Top of DOCUMENT PASSAGE
5.11 Prospectus Availability and
Changes. The
Company will make available to Investor upon request, and thereafter from time
to time will furnish Investor, as many copies of any Prospectus (or of the
Prospectus as amended or supplemented if the Company shall have made any
amendments or supplements thereto after the effective date of the applicable
Registration Statement) as Investor may request for the purposes contemplated by
the Act; and in case Investor is required to deliver a prospectus
after the nine-month period referred to in Section 10(a)(3) of the Act in
connection with the sale of the Common
Shares, or after the time a post-effective amendment to the applicable
Registration Statement is required pursuant to Item 512(a) of Regulation S-K
under the Act, the Company will prepare, at its expense, promptly upon request
such amendment or amendments to the Registration Statement and the Prospectus as
may be necessary to permit compliance with the requirements of Section 10(a)(3)
Bottom of DOCUMENT PASSAGE
* **EXERCISE INSTRUCTIONS**
1 - Using the passage on prospectus availability, give a short answer to each question.
(a) To whom will the Company make copies of any Prospectus available upon request?
(b) How long is the period referred to in Section 10(a)(3) of the Act?
(c) At whose expense will the Company prepare the amendment or amendments?
2 - List each different section or item number written with digits in the passage on prospectus availability, including the one in its heading and keeping any letters or numbers in parentheses. Give each only once.
Top of PROVIDED RECORDS
Sn₂Ti₂ZrHfS₁₂ (P1, no. 1) by LDA (remark: doubtful: it includes the strain energy of another functional's geometry) -> ΔH_mix relative to HfTiSnS₆ (Cm) and ZrTiSnS₆ (Cm) 0.146 meV/atom
Nb₂ZrSi₂C₅ (P3m1, no. 156) by rVV10 -> DOS within ~0.4 eV of EF 0.299 states/eV per atom
Co₃Cr, (0001)-cut slab, about 8 Å thick, with Ir for the outermost Co by r2SCAN (remark: doubtful: the cells may be in different spin or electronic states, so their differences needn't come from the stated change) -> work function φ 5.4 eV
Pb2CdS3 (Imm2) by r2SCAN -> a-axis length 4.185 angstrom, lattice parameter b 17.16 angstrom, c-axis length 4.261 angstrom
Pd₄Sr₃BaTe₄ (C2, no. 5) by PBEsol -> atomic volume 27 Å3/atom
Ga₂Zn₃AlCu₁₀ (Amm2, no. 38) by PBEsol -> E_f -0.1 eV/atom
WO₃ (P4̄2₁m, no. 113), zinc-on-tungsten substitution, 1 in 8 by SCAN+rVV10 -> total magnetic moment per cell 4 μB, largest local spin magnetic moment μ_spin 1.073 μB
VHf₂Ba₃O₉ (P3̄m1, no. 164), neutral oxygen vacancy (next to 2 Hf), 30-atom cell, from the pure elements by LDA (remark: doubtful: it includes the strain energy of another functional's geometry) -> energy of formation 6.7 eV
Bi₄Sb₂Se₄Te₅ (Cm, no. 8), two-dimensional structure, 1 layer by rVV10 (remark: doubtful) -> E_vac − E_CBM 4.8 eV
BeHg3S4 (I-42m) by r2SCAN -> E_f -0.5 eV/atom
TaNbTe8 (P422) by PBEsol (remark: doubtful: the cell and its end members may not have kept one structure) -> ΔH_mix relative to TaTe₄ (P4/mcc) and NbTe₄ (P4/mcc) -0.860 meV/atom
GeBi2Te4 (R-3m), Y substituting for Bi, 25% Y by LDA -> calculated widest DOS gap near the Fermi level EF 0.702 eV, calculated HOMO-LUMO energy gap ΔEHL 0.702 eV [measured: undoped GeBi2Te4 (R-3m): band gap 0.2 eV (0 K)]
CoTeI (Pmmn, no. 59), neutral iodine-on-tellurium antisite, 24-atom cell, from the pure elements by MACE-MPA-0 (machine-learned potential) (remark: doubtful: it includes the strain energy of another functional's geometry) -> energy of formation 0.7 eV
AlPdZr₂(1 1 0) slab (P4/mmm, no. 123), 6.4 Å film by r²SCAN+D3(BJ) -> calculated E_gap 0.0 eV
FeV₂ (P3̄m1, no. 164) by PBEsol -> atomic volume 12 Å3/atom
RhTi₂(0 0 1) slab (Cmcm, no. 63), 8.7 Å film by r2SCAN -> surface energy σ 2.1 J/m²
Pd₂Ta (Fmmm, no. 69) by r²SCAN+SOC -> DOS within ~0.4 eV of EF 0.476 states/eV per atom
ZnCdMg₆O₈ (Cmmm, no. 65), neutral hydrogen interstitial defect, 32-atom cell by PBEsol -> calculated widest DOS gap near the Fermi level EF 1.292 eV, calculated HOMO-LUMO energy gap ΔEHL 0.000 eV
Al₂Ta₂Ti₃C₃ (R3m, no. 160) by vdW-DF2 -> DOS within ~0.4 eV of EF 0.358 states/eV per atom
CoTe (P4/nmm, no. 129), two-dimensional structure, 1 layer by LDA -> DOS within ~0.2 eV of EF 1.213 states/eV per atom
Ni₉Pd₃CoMn₂ (Cm, no. 8) by PET-OMat-S (machine-learned potential) -> GH 72.57 GPa, isotropic Young's modulus in the Voigt–Reuss–Hill (VRH) scheme 190.8 GPa, maximum zone-centre vibrational frequency of the computational cell 279.8 cm⁻¹, ΔH_mix relative to CoPdNi₃ (R3m) and MnPdNi₃ (R3m) -15.60 meV/atom, ν (Hill average) 0.315, polycrystalline P-wave velocity 5.387 km s⁻¹
CuNb₆AsP (P6̄, no. 174) by PBEsol -> atomic volume 16 Å3/atom
Mg₂SiO₄ (Cmc2₁, no. 36), hydrogen-on-oxygen substitution (site 1 of 4), 1 in 24 by PBEsol -> substitution energy E_sub 6.9 eV
Zr₂HfS₆ (R3̄, no. 148), niobium-on-hafnium substitution, 1 in 4 by optPBE-vdW (remark: doubtful: it includes the strain energy of another functional's geometry) -> substitution energy E_sub 2.2 eV
MoW₂NbS₈ (Pmm2, no. 25), bismuth-on-tungsten substitution (site 2 of 2), 1 in 4 by LDA -> DOS within ~0.4 eV of EF 0.423 states/eV per atom
Bi₈Pd₃Pt (R3̄, no. 148) by r2SCAN -> atomic volume 26 Å3/atom
PtCaAs (P6̄m2, no. 187) by PBEsol -> DOS within ~0.2 eV of EF 0.439 states/eV per atom, mean carrier speed at the Fermi energy 6.291 10⁵ m/s
CrNiP (Pnma), (001) surface, 6.7 Å film by optPBE-vdW (remark: not the ground state) -> work function φ 4.6 eV
Zr6AuAg (I4/mmm), (100) surface, 11.2 Å film by EAM (force field) -> surface energy σ 1.3 J/m²
Zn₂HgMg₂Se₅ (I4̄m2, no. 119), phosphorus-on-selenium substitution (next to 4 Mg), 1 in 25 by PBE0 (remark: doubtful: the k-mesh, or the interpolation on it, may be too coarse) -> calculated widest DOS gap near the Fermi level EF 1.688 eV
CuNiSr₂P₂ (P6̄m2, no. 187), neutral phosphorus self-interstitial, 24-atom cell, from the pure elements by HSE06 (remark: doubtful: it includes the strain energy of another functional's geometry) -> energy of formation 0.2 eV
InAuLu(101̄0) slab (P6̄2m, no. 189), 6.7 Å film by HSE06 (remark: doubtful: it includes the strain energy of another functional's geometry) -> surface energy σ 1.4 J/m²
Bottom of PROVIDED RECORDS
* **RESPONSES BY TASK**
1 -
(a) Investor
(b) Nine months
(c) The Company's

2 -
- 5.11
- 10(a)(3)
- 512(a)